The battle was lost, and the war began.
Members of the cryptocurrency industry have been so busy reading and re-reading 1997’s The Sovereign Individual that they convinced themselves they could get away with waiting until nation states were just some sort of contract on the internet — or whatever that book is trying to say. That idle delusion hit the wall this July when the U.S. House of Representatives began arrangements to squeeze the industry for $28B in revenue to help ease passage of President Joe Biden’s $1T infrastructure bill.
How do we put this? The industry flipped out.
Crypto leaders believed the language reflected a poor understanding of the technology, requiring miners, developers, and other participants not directly involved in the markets to collect and report client information they were ill equipped to handle (or didn’t, on any level, even have).
Battle lines were drawn! Caravans lobbied! There were tweets! A minor cottage industry in t-shirts that said “shadowy super coder” was born!
The campaign was an abysmal failure. The drama faded, and the language passed basically intact. But the Treasury promised it wouldn’t be ridiculous and there would be some relief for crypto ventures as the law was implemented.

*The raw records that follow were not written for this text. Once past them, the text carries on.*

Computed values

AgGe₂PdSr in I4̄m2; r²SCAN; size of the Pd NMR quadrupolar coupling C_Q 36.2 MHz; highest Pd NQR frequency 10.9 MHz; principal EFG component V_zz at the Ag site 2.62 ×10²¹ V/m²; EFG asymmetry parameter η at the Ag site 0.00; principal EFG component V_zz at the Ge site 5.40 ×10²¹ V/m²; EFG asymmetry parameter η at the Ge site 0.04
N₂O₂RaSi₂ in Pbcn; r²SCAN; size of the O NMR quadrupolar coupling C_Q 2.06 MHz; highest O NQR frequency 0.604 MHz; principal EFG component V_zz at the N site -3.85 ×10²¹ V/m²; EFG asymmetry parameter η at the N site 0.08; size of the N NMR quadrupolar coupling C_Q 1.90 MHz; highest N NQR frequency 1.47 MHz
double perovskite Cl₆Cs₂NaYb; r2SCAN+rVV10; size of the Na NMR quadrupolar coupling C_Q 0.018 MHz; highest Na NQR frequency 0.009 MHz; principal EFG component V_zz at the Cl site 4.13 ×10²¹ V/m²; EFG asymmetry parameter η at the Cl site 0.16; size of the Cl NMR quadrupolar coupling C_Q 8.15 MHz; highest Cl NQR frequency 4.09 MHz
Hf₂NbPt in P4/mmm; r²SCAN; size of the Nb NMR quadrupolar coupling C_Q 70.5 MHz; highest Nb NQR frequency 11.8 MHz
KHfS2F in P21/m; r²SCAN; size of the Hf NMR quadrupolar coupling C_Q 883 MHz; highest Hf NQR frequency 188 MHz; principal EFG component V_zz at the F site 3.88 ×10²¹ V/m²; EFG asymmetry parameter η at the F site 0.16
CCoSc₂Zn in P4/mmm; r²SCAN; size of the Co NMR quadrupolar coupling C_Q 71.2 MHz; highest Co NQR frequency 15.3 MHz; principal EFG component V_zz at the Zn site -2.49 ×10²¹ V/m²; EFG asymmetry parameter η at the Zn site 0.00; size of the Zn NMR quadrupolar coupling C_Q 7.33 MHz; highest Zn NQR frequency 2.20 MHz
AgCoCuLa₂ in P2₁/m; r²SCAN; size of the Cu NMR quadrupolar coupling C_Q 28.4 MHz; highest Cu NQR frequency 15.4 MHz; principal EFG component V_zz at the Ag site -3.78 ×10²¹ V/m²; EFG asymmetry parameter η at the Ag site 0.32
TiFeRuGa in I-4m2; r²SCAN; size of the Ga NMR quadrupolar coupling C_Q 0.344 MHz; highest Ga NQR frequency 0.172 MHz
CsO₈RuV₂ in C2/m; r²SCAN; size of the Ru NMR quadrupolar coupling C_Q 13.2 MHz; highest Ru NQR frequency 3.88 MHz; principal EFG component V_zz at the V site -1.94 ×10²¹ V/m²; EFG asymmetry parameter η at the V site 0.36; size of the V NMR quadrupolar coupling C_Q 2.44 MHz; highest V NQR frequency 0.516 MHz
B₂Ca₃Ni₆Ru in R3̄m; r²SCAN; size of the Ru NMR quadrupolar coupling C_Q 157 MHz; highest Ru NQR frequency 47.1 MHz; principal EFG component V_zz at the B site -0.43 ×10²¹ V/m²; EFG asymmetry parameter η at the B site 0.00; size of the B NMR quadrupolar coupling C_Q 0.423 MHz; highest B NQR frequency 0.211 MHz
InRuO4 in P21/c; r²SCAN; size of the Ru NMR quadrupolar coupling C_Q 81.3 MHz; highest Ru NQR frequency 23.9 MHz
Co₇Ge₆Sc₄ in Im3̄m; r²SCAN; size of the Ge NMR quadrupolar coupling C_Q 14.2 MHz; highest Ge NQR frequency 2.37 MHz
Nb₄O₉Sr₂Ta in P4/mmm; r²SCAN; size of the Ta NMR quadrupolar coupling C_Q 2947 MHz; highest Ta NQR frequency 632 MHz
SrMgRhZn in R3m; r²SCAN; size of the Mg NMR quadrupolar coupling C_Q 9.37 MHz; highest Mg NQR frequency 2.81 MHz; principal EFG component V_zz at the Rh site 2.02 ×10²¹ V/m²; EFG asymmetry parameter η at the Rh site 0.00; principal EFG component V_zz at the Zn site 7.02 ×10²¹ V/m²; EFG asymmetry parameter η at the Zn site 0.00
AcKLi₂Sb₂ in P3̄m1; r2SCAN+rVV10; size of the Sb NMR quadrupolar coupling C_Q 32.8 MHz; highest Sb NQR frequency 9.83 MHz
CuVO3 in Im-3; r²SCAN; size of the O NMR quadrupolar coupling C_Q 1.61 MHz; highest O NQR frequency 0.470 MHz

But something changed. An army formed and is now ready to fight. It was as if the industry all of a sudden woke up and got politics. Not everyone wanted to approach the controversy the same way, but that’s OK. The point is that crypto’s denizens are showing up in the real world now, in the places where we collectively make decisions about society.
This has manifested in all kinds of ways. First we started to see the stirrings of grass roots organization. NFTs funded advocacy groups. Broadsides were penned.
A major DAO started looking at how its very operations could begin convincing the world that crypto is actually good, very good.
One entrepreneur even said he was going to run for the U.S. Senate (is he though?)
Now Republican House Members are typing out “gm” on Twitter, stirring hope that lawmakers finally get it. It wouldn’t be fair to say that crypto had been absent from Washington. CoinCenter, the Blockchain Association, and the Chamber of Digital Commerce have been there for years. But it became a bit less secondhand, and the intensity cranked up in 2021.
Round One went to the U.S. Congress. The next several rounds are likely to look very different. If there’s one kind of terrain crypto denizens navigate well it’s an adversarial environment where no one trusts each other.